Jenna Ortega wasn't thrilled with her Wednesday scripts:
Jenna Ortega Photo: Dimitrios Kambouris

Despite her skillful penchant for taking on beloved IP, Scream VI and Wednesday star Jenna Ortega is still getting accustomed to the brighter—and sometimes harsher—spotlight that comes with leading a major franchise.

“You begin to feel a bit like a billboard,” Ortega shares in a new interview on Dax Shepard’s Armchair Expert podcast, “and there’s a part of me that almost feels like I’ve succumbed to this commercial version and kind of given up on my own personal interests.”

As far as the commercialization of her character goes, Ortega says starring in a show like Wednesday—a series she admits is “not typically the kind of TV that I would watch”—presented challenges she hadn’t encountered before. Namely, finding great success and recognition from a project she can’t truly say she’s proud of.

“I can’t watch my work, but I can go home from set and say ‘The scene that we shot today felt good.’” Ortega shares of her previous projects. “Wednesday, there was not a scene in that show that I went home and was like ‘Ok, that should be fine.’”
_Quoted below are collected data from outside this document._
crystal  space group  theory  formation energy [eV/atom]
Al$_2$AsCuTe$_2$  I-4m2  PET-OMat-S (machine-learned potential)  -0.38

Cd6ZnS2Se5 (R3m) was studied in DFT (PBEsol), where its atomic volume equals 26.4 A^3/atom.
Zn2HfGeO6 (R3) was studied in DFT (r2SCAN), where its atomic volume equals 10.6 A^3/atom.
OsNa3S4 (I4/mmm) was studied in DFT (r2SCAN), where its atomic volume equals 20.7 A^3/atom.
Within DFT (r2SCAN), CaIn2Sb (P4/mmm) is found to have an atomic volume of 27.1 A^3/atom.
Within DFT (r2SCAN), Sn3Bi2As6 (R3m) is found to have an atomic volume of 25.5 A^3/atom.
Within TM, CaOsPtSi2 (I-4m2) is found to have an atomic volume of 16.6 A^3/atom.
Within optPBE-vdW, MgSn3PbSe5 (Cm) (-0.5% uniaxial strain along [001]) is found to have an atomic volume of 27.6 A^3/atom.
Within MACE-MPA-0 (machine-learned potential), Fe2Rb6O5 (Cm) is found to have an atomic volume of 24.1 A^3/atom.
4H-Ge was studied in Tersoff (force field), where its atomic volume equals 22.6 A^3/atom. As measured, Ge (Fd-3m) has a volume of 22.64 Å³/atom (298 K, diffraction).
Within HSE12s, ZrSc8N6 (R-3) (at 1.5 GPa) is found to have an atomic volume of 13.9 A^3/atom.
CuPt4Ni4 (I4/mmm) (+3% biaxial strain in the (110) plane) was studied in MACE-MPA-0 (machine-learned potential), where its atomic volume equals 13.6 A^3/atom.
Within DFT (PBEsol), Ge5STe4 (C2/m) is found to have an atomic volume of 24.2 A^3/atom.
AlH3 (R-3c) (at 15 GPa) was studied in vdW-DF-C09, where its atomic volume equals 6.5 A^3/atom. As measured, AlH3 (Pnnm) at ambient pressure has a volume of 9.52 Å³/atom (293 K, diffraction).
Cs4AsI (R-3m) was studied in PET-MAD-S 1.6 (machine-learned potential), where its atomic volume equals 58.8 A^3/atom.
Within hybrid DFT (HSE06), NaAcPb2S4 (Cmme) is found to have an atomic volume of 26.8 A^3/atom.
Within hybrid DFT (HSE06), Nb6Mg3O11 (P-3m1) (-2.25% biaxial strain in the (0001) plane) is found to have an atomic volume of 11.4 A^3/atom. In experiments on unstrained Nb6Mg3O11 (P-3m1), the volume is 11.80 Å³/atom (diffraction).
Within DFT (r2SCAN), Sn4Au4Sr3Ba (C2/m) is found to have an atomic volume of 28.7 A^3/atom.
Within SevenNet-0 (machine-learned potential), Mn3Se4 (Fd-3m) (remark: not the ground state) is found to have an atomic volume of 22.1 A^3/atom.
LiH3NBr (P2_1) was studied in MACE-MPA-0+D3(BJ) (machine-learned potential), where its atomic volume equals 13.0 A^3/atom.
Within PET-OMAD-S+D3(BJ) (machine-learned potential), orthorhombic FeS2 is found to have an atomic volume of 12.7 A^3/atom. Experimentally, FeS2 (Pnnm) has a volume of 13.61 Å³/atom (diffraction).
Sc4AsO4 (I4/m) was studied in MACE-MPA-0 (machine-learned potential), where its atomic volume equals 13.5 A^3/atom.
Within hybrid DFT (HSE06), Pb2Nb2O7 (C2/m) is found to have an atomic volume of 18.1 A^3/atom.
Within PET-OMat-S (machine-learned potential), YFeNi4 (F-43m) is found to have an atomic volume of 13.5 A^3/atom.
Within DFT-LDA, Zr4C3P (R-3m) is found to have an atomic volume of 13.8 A^3/atom.
Within PET-OMat-S (machine-learned potential), CuRhTi6 (Cmmm) is found to have an atomic volume of 15.9 A^3/atom.
Within DFT (PBEsol), Pd2Si (P63/mmc) (at 15 GPa) is found to have an atomic volume of 13.0 A^3/atom. Experiment gives Pd2Si (P-62m) at ambient pressure a volume of 13.94 Å³/atom (diffraction).
Sr2ZrPdO6 (Fm-3m) was studied in hybrid DFT (HSE06), where its atomic volume equals 12.9 A^3/atom.
A15 V3Pt (Pm-3n) (at 4.5 GPa) was studied in TM, where its atomic volume equals 13.4 A^3/atom. Experiment gives V3Pt (Pm-3n) at ambient pressure a volume of 13.95 Å³/atom (diffraction).
Cu2FeAlO4 (P-31m) was studied in DFT (PBEsol) (remark: doubtful), where its atomic volume equals 9.8 A^3/atom.
Mg2Pb6TeSSe6 (I4mm) was studied in SevenNet-0 (machine-learned potential), where its atomic volume equals 28.4 A^3/atom.
ScKFr2Cl6 (Fm-3m) was studied in DFT (PBEsol), where its atomic volume equals 32.0 A^3/atom.
Within DFT (r2SCAN), CoCaF5 (C2/m) (-1% biaxial strain in the (001) plane) is found to have an atomic volume of 14.3 A^3/atom.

She continues: “Now a lot of people know me from [Wednesday]. It’s not my proudest moment internally, which I think also adds an extra level of insecurity and stress, because it’s like, now I’m finally getting these offers or these places that I want but I don’t want to be known specifically for that.”

According to Ortega, when she first signed on for the show she thought it had a darker tone, but she didn’t have all the scripts yet. Once she began to see more clearly the trajectory of the series, she says she had to really push to make sure the series didn’t descend into treacly, formulaic territory.

“I don’t think I’ve ever had to put my foot down on a set in the way that I had to on Wednesday,” Ortega recalls. “Everything that she does, everything that I had to play, did not make sense for her character at all. Her being in a love triangle made no sense. There was a line about a dress that she has to wear for a school dance and she said ‘Oh my god I love it… ugh, I can’t believe I said that, I literally hate myself.’ And I had to go ‘No.’”

At times, Ortega even took the initiative to improvise on set if it meant salvaging her vision of Wednesday, a character she admits she “grew very very protective of.”

“There were times on that set where I almost became unprofessional in a sense, where I just started changing lines,” Ortega recalls. “The script supervisor thought that I was like going with something and then I would have to sit down with the writers and they would be like ‘Wait, what happened to this scene?’ And I would have to go through and explain why I couldn’t do certain things.”

Ortega does opine that some of her distaste for the series comes from a place of imposter syndrome and difficulty in reflecting clearly on her own work. But even so, that doesn’t mean she’ll be tuning in to the final cut any time soon.

“God I want you to watch Wednesday,” Shepard, who himself loved the series, says at one point. “NO!” Ortega gasps.